Supplied text:
A new book by Robert Schneider, The Return of Resentment The Rise and Decline and Rise Again of a Political Emotion (University of Chicago Press), explores the term “resentment” to explain political and social movements going back several centuries, while probing the term’s evolving meaning as it is used to describe groups ranging from MAGA followers and Brexit supporters, to Islamic fundamentalists and adherents to identity politics.
Spotlight: Robert Schneider
In the book, Schneider, a Professor in the Department of History within the College of Arts and Sciences at Indiana University Bloomington, both looks back on American, British, and European history from the sixteenth to the twentieth centuries, as well as examines contemporary, twenty-first century political culture, revealing that, “Resentment comes about when people who know one another and otherwise identify with—their neighbors, their community, people they're related to in some way—have departed, in one group’s eyes, from normal expectations, such that now that group feels like they are being left behind, or have suffered some kind of moral injury,” he said.
In Return of Resentment, “I look at the return of resentment in the dual sense,” Schneider explained. “Resentment on the one hand is a legitimate category of understanding political and social movements—that is, having a grievance, which is mixed up with an idea in a group’s mind of how the world is and should be ordered, and something has happened to overturn it that appears wrong and unjust, and against that group’s interest.”
Schneider added, “But in another respect, resentment can be used by one group to dismiss legitimate critique, to dismiss or disdain certain social and political movements as being twisted and distorted in their view of the world.”
Schneider’s book is an intellectual history of the concept of resentment, how it has both evolved and been deployed over the centuries in different political, social, and economic contexts in modern history. Drawing on the works of writers and scholars including Adam Smith, Friedrich Nietzsche, Frantz Fanon, the journalist and Holocaust survivor Jean Améry, Richard Hofstadter, and other contemporary social scientists, he explores a term that, while it has defied easy categorization, “has helped historians and others define and examine collective mentalities,” he said.
To see resentment in action, “I go back to the sixteenth century, using for example the Salem witch trials in 1692,” Schneider said. “There have been deep studies of who the various people were—the accused and the accusers—and the research bears out that it’s pretty clear the people who accused their neighbors of being witches were motivated by a sense of resentment. That is, the accusers believed these people had strayed from the Puritan path, had become more commercially oriented towards the Atlantic economy, and were departing, not only from traditional ways, but from agricultural living. It was a deep sort of resentment; their moral expectations were being overturned, leading, in their collective mind, to moral injury.”

Exercise: According to the supplied text on Robert Schneider's book about resentment, which press published the book?

Supplied records:
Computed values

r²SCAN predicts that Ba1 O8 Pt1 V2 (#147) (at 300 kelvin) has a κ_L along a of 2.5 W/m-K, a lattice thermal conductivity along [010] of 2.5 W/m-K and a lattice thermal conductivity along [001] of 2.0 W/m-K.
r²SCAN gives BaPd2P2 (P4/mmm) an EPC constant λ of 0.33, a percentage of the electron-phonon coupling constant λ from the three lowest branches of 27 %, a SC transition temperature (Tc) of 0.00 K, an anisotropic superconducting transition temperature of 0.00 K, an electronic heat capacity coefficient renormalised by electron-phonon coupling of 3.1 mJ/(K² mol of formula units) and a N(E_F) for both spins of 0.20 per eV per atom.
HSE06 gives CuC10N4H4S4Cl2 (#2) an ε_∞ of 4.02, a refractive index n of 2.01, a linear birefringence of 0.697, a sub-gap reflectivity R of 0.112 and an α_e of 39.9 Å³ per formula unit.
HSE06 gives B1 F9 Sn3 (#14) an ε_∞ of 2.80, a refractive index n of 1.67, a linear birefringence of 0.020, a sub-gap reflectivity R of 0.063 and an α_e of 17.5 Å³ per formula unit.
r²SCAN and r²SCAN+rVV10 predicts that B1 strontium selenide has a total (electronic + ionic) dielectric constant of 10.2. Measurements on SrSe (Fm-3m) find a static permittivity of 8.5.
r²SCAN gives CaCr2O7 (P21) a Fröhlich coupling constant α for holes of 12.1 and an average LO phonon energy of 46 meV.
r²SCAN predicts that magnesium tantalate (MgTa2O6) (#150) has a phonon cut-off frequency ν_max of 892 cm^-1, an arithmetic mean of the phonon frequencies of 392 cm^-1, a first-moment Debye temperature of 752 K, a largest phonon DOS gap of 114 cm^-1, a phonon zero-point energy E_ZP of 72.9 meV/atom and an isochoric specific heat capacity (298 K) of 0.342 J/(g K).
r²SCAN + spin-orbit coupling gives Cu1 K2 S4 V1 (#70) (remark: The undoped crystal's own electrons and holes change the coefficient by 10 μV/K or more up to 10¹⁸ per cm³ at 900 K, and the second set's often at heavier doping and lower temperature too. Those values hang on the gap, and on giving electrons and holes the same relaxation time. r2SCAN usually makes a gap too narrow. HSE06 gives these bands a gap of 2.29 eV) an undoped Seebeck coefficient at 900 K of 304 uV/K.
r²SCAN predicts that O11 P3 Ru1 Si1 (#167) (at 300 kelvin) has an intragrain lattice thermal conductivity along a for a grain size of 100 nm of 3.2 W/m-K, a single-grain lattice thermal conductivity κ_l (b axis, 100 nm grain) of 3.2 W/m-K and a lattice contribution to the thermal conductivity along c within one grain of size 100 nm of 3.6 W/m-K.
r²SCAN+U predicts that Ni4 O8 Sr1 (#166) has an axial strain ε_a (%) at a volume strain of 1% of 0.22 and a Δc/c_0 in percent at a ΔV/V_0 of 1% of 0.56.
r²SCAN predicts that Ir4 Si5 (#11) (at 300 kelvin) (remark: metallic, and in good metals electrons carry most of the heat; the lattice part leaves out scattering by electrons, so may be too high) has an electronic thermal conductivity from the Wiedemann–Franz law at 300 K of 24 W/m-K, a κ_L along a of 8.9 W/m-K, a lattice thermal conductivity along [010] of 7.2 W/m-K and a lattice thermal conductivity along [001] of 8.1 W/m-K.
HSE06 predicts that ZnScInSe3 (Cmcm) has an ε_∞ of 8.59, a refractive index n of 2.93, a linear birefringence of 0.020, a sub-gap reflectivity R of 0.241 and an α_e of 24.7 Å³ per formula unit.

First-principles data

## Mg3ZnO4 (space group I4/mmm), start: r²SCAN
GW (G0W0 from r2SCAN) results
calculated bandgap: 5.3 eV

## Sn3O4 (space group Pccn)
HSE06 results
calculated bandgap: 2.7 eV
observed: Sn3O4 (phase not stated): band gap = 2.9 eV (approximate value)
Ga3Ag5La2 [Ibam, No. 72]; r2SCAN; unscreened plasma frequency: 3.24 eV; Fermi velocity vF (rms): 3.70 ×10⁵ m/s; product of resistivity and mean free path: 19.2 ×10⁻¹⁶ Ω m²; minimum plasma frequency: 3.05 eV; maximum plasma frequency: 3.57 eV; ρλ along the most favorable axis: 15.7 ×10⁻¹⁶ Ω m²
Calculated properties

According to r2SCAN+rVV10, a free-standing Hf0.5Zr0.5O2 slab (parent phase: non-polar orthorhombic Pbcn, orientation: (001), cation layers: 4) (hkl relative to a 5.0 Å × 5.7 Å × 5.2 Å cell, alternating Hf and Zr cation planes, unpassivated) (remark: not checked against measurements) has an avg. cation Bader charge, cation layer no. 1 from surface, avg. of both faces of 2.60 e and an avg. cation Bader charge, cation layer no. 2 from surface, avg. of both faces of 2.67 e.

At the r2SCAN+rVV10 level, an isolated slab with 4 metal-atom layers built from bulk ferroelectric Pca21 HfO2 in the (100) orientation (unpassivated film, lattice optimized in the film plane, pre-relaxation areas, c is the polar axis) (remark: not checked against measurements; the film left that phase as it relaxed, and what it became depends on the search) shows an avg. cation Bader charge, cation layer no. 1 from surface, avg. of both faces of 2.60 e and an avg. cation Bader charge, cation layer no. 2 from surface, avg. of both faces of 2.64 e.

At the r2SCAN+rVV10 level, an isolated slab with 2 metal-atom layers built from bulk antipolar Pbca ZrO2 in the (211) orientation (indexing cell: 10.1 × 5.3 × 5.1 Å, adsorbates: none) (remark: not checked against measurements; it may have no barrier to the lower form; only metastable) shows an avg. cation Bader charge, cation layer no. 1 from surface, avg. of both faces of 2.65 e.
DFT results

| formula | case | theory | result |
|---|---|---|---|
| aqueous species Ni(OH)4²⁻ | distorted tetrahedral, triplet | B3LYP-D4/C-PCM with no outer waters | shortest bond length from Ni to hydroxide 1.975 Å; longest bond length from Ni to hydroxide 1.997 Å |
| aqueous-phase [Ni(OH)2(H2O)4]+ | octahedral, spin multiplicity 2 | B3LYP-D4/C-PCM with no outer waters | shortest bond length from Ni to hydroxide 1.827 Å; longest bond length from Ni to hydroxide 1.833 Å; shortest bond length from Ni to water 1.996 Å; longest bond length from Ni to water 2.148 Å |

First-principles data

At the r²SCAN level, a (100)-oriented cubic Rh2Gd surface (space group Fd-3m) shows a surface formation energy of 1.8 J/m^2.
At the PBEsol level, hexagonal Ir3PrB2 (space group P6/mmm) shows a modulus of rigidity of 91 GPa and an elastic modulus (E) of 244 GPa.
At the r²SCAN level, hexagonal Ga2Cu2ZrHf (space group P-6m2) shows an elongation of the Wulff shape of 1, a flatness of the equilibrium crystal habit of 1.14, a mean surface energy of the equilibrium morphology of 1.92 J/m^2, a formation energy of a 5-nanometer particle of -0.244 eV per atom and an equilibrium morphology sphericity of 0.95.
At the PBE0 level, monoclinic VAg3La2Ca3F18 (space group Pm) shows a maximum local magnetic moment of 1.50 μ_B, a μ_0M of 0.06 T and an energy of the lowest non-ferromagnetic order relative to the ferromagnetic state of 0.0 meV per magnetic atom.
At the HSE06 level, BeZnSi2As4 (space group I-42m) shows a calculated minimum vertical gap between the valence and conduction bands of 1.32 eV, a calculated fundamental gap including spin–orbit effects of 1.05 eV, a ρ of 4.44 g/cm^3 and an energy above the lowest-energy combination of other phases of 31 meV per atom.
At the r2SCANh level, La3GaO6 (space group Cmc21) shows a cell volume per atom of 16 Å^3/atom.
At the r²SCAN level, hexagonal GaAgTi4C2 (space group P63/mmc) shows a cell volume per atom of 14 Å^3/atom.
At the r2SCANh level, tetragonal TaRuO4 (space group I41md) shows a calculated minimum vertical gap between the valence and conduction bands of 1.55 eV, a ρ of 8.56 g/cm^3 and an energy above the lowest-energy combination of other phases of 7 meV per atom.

---

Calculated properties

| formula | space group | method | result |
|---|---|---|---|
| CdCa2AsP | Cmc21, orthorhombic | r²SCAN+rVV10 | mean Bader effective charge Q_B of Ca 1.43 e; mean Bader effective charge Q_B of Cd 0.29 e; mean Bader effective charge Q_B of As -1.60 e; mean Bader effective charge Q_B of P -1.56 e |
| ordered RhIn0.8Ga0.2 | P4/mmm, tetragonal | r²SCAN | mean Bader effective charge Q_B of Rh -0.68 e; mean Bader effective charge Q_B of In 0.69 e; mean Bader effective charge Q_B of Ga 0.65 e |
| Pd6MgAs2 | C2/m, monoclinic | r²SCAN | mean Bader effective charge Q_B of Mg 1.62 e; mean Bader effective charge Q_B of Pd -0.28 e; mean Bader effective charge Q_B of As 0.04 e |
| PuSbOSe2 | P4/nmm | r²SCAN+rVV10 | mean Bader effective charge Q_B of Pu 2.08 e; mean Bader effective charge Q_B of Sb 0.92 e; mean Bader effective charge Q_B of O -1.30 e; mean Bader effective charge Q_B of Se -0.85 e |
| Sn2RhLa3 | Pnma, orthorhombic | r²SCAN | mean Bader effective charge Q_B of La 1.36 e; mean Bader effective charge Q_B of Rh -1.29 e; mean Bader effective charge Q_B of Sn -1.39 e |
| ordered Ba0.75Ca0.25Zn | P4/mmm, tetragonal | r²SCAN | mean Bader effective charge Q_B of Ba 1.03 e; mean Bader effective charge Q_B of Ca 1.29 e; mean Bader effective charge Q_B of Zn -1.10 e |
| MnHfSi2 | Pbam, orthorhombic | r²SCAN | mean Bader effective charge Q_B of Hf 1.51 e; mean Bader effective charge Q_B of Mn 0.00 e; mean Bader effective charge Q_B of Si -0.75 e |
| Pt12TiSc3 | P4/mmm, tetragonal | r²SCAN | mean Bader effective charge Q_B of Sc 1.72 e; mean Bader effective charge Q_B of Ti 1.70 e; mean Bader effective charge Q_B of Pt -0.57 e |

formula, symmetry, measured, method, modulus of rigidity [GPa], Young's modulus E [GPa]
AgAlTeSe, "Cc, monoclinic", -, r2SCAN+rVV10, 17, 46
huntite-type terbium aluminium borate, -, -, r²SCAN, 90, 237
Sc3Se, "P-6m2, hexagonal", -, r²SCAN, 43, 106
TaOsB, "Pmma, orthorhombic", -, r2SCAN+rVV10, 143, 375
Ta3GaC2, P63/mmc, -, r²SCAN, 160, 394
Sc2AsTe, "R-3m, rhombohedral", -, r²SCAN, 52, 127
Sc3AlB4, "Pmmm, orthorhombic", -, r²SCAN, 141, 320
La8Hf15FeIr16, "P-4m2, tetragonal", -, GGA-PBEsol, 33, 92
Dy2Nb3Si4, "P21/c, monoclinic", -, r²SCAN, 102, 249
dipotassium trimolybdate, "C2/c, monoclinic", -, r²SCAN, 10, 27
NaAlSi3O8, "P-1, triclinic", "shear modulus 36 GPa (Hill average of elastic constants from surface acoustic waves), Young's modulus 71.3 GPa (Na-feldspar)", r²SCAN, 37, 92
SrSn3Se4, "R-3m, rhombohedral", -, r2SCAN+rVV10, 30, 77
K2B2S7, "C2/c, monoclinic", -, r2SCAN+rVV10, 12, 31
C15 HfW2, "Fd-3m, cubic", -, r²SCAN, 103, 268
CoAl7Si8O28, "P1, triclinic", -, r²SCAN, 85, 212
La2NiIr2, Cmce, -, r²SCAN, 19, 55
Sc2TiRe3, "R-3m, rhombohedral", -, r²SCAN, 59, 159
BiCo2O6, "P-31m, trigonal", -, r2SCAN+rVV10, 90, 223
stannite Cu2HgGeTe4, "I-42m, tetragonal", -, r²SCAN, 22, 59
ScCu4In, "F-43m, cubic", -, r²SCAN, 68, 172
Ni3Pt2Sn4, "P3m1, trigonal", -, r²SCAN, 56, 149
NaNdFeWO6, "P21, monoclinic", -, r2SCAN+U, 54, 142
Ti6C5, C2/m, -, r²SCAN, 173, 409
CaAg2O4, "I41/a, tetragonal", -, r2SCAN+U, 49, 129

Completed task: University of Chicago Press